Friday, May 22, 2009

Nigeria banned interbank foreign currency trading to help shore up the naira, which has lost about 20 percent

From Bloomberg:

"Nigeria Lifts Interbank Foreign Exchange Trading Ban (Update2)

By Paul Okolo

May 22 (Bloomberg) -- Nigeria lifted a ban on interbank foreign exchange trading after the local currency stabilized following a decline earlier in the year, Central Bank Governor Chukwuma Soludo said.

Trading in the foreign exchange market will gradually resume during the next three months, he said today at a briefing in the capital, Abuja. Banks will no longer be “required to sell dollars” to the central bank, and the Central Bank of Nigeria will participate in the interbank market, Soludo said.

“That’s a welcome development,” Bismarck Rewane, chief executive officer of Financial Derivatives Ltd., a Lagos-based fund manager, said by telephone from the Nigerian commercial hub. It marks a “return of the market to an imperfect market that it should be, rather than a monopoly.”

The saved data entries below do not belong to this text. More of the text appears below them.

Calculated properties

## GeSi₂ (Fmmm), V_Ge[0] (next to 2 Ge and 2 Si), 60-site supercell, μ_Si at the Si-rich limit
SCAN+rVV10 results
remark: doubtful: it includes the strain energy of another functional's geometry
ΔEf: 3.52 eV

## WMoRuNi (Pmmm), Ni_W[0], 32-atom supercell, referenced to the pure elements
r2SCAN+rVV10 results
ΔEf: 0.51 eV

## FrLiMgTe2 (I-4m2), neutral Mg vacancy, 25-atom cell, from the pure elements
r2SCAN results
ΔEf: 4.25 eV

## SnSi₇C₂ (Cm), V_Si[0] (site 7 of 7), 30-atom supercell, referenced to the pure elements
PBEsol results
ΔEf: 1.87 eV

## IrPt₃ (Pm-3m), V_Ir[0], 32-site supercell, μ_Ir at the Ir-rich limit
BEEF-vdW results
remark: doubtful: it includes the strain energy of another functional's geometry
ΔEf: 0.34 eV

## Sc₂Pt₃CuSi₄ (P-4m2), Pt_Sc[0], 40-atom supercell, referenced to the pure elements
PBEsol results
ΔEf: 2.43 eV

## In7GaP8 (Fmm2), neutral P-on-In antisite (site 1 of 3), 32-atom cell, from the pure elements
AM05 results
remark: doubtful: it includes the strain energy of another functional's geometry
ΔEf: 2.23 eV

## Ag₅Al₄ (I4/mmm), Cᵢ[0], 27-site supercell, μ_Al at the Al-rich limit
r2SCAN results
ΔEf: 1.81 eV

## HfTi5V2N4 (Pm), neutral N interstitial, 36-atom cell, from the pure elements
SCAN+rVV10 results
remark: doubtful: it includes the strain energy of another functional's geometry
ΔEf: -3.01 eV

## AuCu₂Sn₃ (R-3c), V_Sn[0], 24-atom supercell, referenced to the pure elements
HSE06 results
remark: doubtful: it includes the strain energy of another functional's geometry
ΔEf: 1.30 eV

## YRu2Ga2C (P4/mmm), neutral C vacancy, 24-atom cell, from the pure elements
PBEsol results
ΔEf: -0.47 eV

## Sn3PtS4Se4 (P1), neutral Se vacancy (site 1 of 4), 24-atom cell, from the pure elements
OFR2 results
remark: doubtful: it includes the strain energy of another functional's geometry
ΔEf: 1.49 eV

## ThP₂S₆ (P4₂/m), V_S[0] (2-fold site), 36-atom supercell, referenced to the pure elements
r2SCAN results
ΔEf: 1.33 eV

## RaFeTeO₆ (P312), Feᵢ[0], 27-atom supercell, referenced to the pure elements
SOGGA11 results
remark: doubtful: it includes the strain energy of another functional's geometry
ΔEf: 3.51 eV

## Fe₆CoPtNi₄ (Cm), Pt_Ni[0] (site 1 of 4), 36-atom supercell, referenced to the pure elements
HSE06 results
remark: doubtful: it includes the strain energy of another functional's geometry
ΔEf: -0.67 eV

## SnGeSi4N8 (I-4), neutral Si-on-N antisite (next to 2 Si), 28-atom cell, from the pure elements
LDA results
remark: doubtful: it includes the strain energy of another functional's geometry
ΔEf: 6.67 eV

Nigeria banned interbank foreign currency trading to help shore up the naira, which has lost about 20 percent since Nov. 26, when the government let it weaken rather than defend the currency by running down foreign reserves. The West African nation currently has reserves of about $45 billion, Soludo said. Starting June 1, the central bank will also resume foreign exchange auctions on a twice-weekly basis, he said.

The currency of Africa’s largest oil producer has been trading at about 146 naira to the dollar since the central bank imposed trading restrictions three months ago.

On April 8, the central bank cut the benchmark interest rate by 175 basis points to 8 percent in order to ease liquidity, according to Soludo. A basis point is 0.01 percentage point.